Exercise requirements – Search the records for "field". Report every line where it occurs.
*** Data shown Section Begins ***
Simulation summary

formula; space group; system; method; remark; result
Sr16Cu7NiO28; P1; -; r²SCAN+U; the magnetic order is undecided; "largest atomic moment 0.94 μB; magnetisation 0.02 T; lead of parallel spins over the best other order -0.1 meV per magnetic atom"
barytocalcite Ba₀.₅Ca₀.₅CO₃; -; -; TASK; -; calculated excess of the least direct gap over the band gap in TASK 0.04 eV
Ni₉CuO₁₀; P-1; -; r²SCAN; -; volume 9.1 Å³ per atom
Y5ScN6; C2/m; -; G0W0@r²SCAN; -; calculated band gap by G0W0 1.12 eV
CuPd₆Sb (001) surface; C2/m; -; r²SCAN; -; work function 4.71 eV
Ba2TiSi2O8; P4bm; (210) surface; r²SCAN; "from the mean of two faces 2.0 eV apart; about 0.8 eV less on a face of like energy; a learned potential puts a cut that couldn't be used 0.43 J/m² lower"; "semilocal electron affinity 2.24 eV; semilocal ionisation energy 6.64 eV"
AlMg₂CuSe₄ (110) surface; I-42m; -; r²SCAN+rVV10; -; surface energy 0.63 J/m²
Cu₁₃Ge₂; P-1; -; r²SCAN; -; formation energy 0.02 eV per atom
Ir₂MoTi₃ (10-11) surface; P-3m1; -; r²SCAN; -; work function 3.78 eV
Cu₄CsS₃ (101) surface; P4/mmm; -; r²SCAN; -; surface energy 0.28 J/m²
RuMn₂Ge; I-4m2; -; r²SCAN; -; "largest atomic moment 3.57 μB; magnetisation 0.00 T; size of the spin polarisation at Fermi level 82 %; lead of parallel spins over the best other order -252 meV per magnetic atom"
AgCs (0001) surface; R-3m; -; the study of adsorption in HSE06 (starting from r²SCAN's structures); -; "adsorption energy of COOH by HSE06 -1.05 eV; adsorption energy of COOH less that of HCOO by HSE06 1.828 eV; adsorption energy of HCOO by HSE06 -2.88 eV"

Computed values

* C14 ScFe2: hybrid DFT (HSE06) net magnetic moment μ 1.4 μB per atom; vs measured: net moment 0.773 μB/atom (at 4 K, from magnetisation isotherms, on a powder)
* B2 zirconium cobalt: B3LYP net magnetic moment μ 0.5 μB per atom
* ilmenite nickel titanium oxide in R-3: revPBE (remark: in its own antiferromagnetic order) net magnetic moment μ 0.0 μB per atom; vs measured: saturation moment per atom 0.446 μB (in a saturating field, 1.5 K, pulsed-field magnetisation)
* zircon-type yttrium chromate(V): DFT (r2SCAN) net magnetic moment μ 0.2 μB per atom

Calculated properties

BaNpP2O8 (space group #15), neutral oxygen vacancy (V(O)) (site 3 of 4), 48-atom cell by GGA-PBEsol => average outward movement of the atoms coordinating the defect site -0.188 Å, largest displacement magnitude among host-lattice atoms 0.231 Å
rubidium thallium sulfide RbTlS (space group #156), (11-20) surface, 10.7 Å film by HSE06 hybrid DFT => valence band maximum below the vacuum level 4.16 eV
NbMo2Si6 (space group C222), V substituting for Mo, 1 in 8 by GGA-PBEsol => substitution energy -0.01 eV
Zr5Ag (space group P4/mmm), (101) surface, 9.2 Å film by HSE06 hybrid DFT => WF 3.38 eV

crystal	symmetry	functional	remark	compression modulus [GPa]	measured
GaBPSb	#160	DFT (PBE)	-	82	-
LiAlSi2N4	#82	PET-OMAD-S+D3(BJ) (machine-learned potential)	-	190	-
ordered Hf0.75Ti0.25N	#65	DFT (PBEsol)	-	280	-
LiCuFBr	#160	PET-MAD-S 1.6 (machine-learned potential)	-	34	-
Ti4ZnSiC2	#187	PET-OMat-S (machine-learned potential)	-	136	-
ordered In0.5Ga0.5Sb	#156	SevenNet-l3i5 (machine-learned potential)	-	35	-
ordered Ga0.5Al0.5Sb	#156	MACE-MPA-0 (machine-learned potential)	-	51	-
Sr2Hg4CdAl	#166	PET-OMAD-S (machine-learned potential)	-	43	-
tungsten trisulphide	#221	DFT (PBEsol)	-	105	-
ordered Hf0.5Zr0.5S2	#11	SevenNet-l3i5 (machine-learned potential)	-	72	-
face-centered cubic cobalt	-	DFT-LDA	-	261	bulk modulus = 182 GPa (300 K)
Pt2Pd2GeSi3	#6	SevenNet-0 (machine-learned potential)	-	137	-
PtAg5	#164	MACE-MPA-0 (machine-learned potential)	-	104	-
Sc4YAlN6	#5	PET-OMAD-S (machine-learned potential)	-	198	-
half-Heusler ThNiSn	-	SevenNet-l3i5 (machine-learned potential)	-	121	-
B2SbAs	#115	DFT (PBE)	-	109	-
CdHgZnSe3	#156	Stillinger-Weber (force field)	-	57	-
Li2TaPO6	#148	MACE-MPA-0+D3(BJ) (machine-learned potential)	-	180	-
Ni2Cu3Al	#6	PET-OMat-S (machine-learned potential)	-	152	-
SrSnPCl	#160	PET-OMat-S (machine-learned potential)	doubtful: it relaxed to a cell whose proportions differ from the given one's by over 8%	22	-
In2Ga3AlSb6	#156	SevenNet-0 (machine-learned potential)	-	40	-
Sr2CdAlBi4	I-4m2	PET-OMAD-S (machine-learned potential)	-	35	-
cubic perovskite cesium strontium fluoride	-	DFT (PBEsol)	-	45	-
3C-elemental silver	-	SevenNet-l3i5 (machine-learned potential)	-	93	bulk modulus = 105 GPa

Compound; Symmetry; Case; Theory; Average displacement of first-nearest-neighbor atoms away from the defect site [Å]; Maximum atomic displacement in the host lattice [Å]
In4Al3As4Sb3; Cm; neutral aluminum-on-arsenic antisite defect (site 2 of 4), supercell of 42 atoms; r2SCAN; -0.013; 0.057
*** Data shown Section Ends ***
Output for this task –
* ilmenite nickel titanium oxide in R-3: revPBE (remark: in its own antiferromagnetic order) net magnetic moment μ 0.0 μB per atom; vs measured: saturation moment per atom 0.446 μB (in a saturating field, 1.5 K, pulsed-field magnetisation)
CdHgZnSe3	#156	Stillinger-Weber (force field)	-	57	-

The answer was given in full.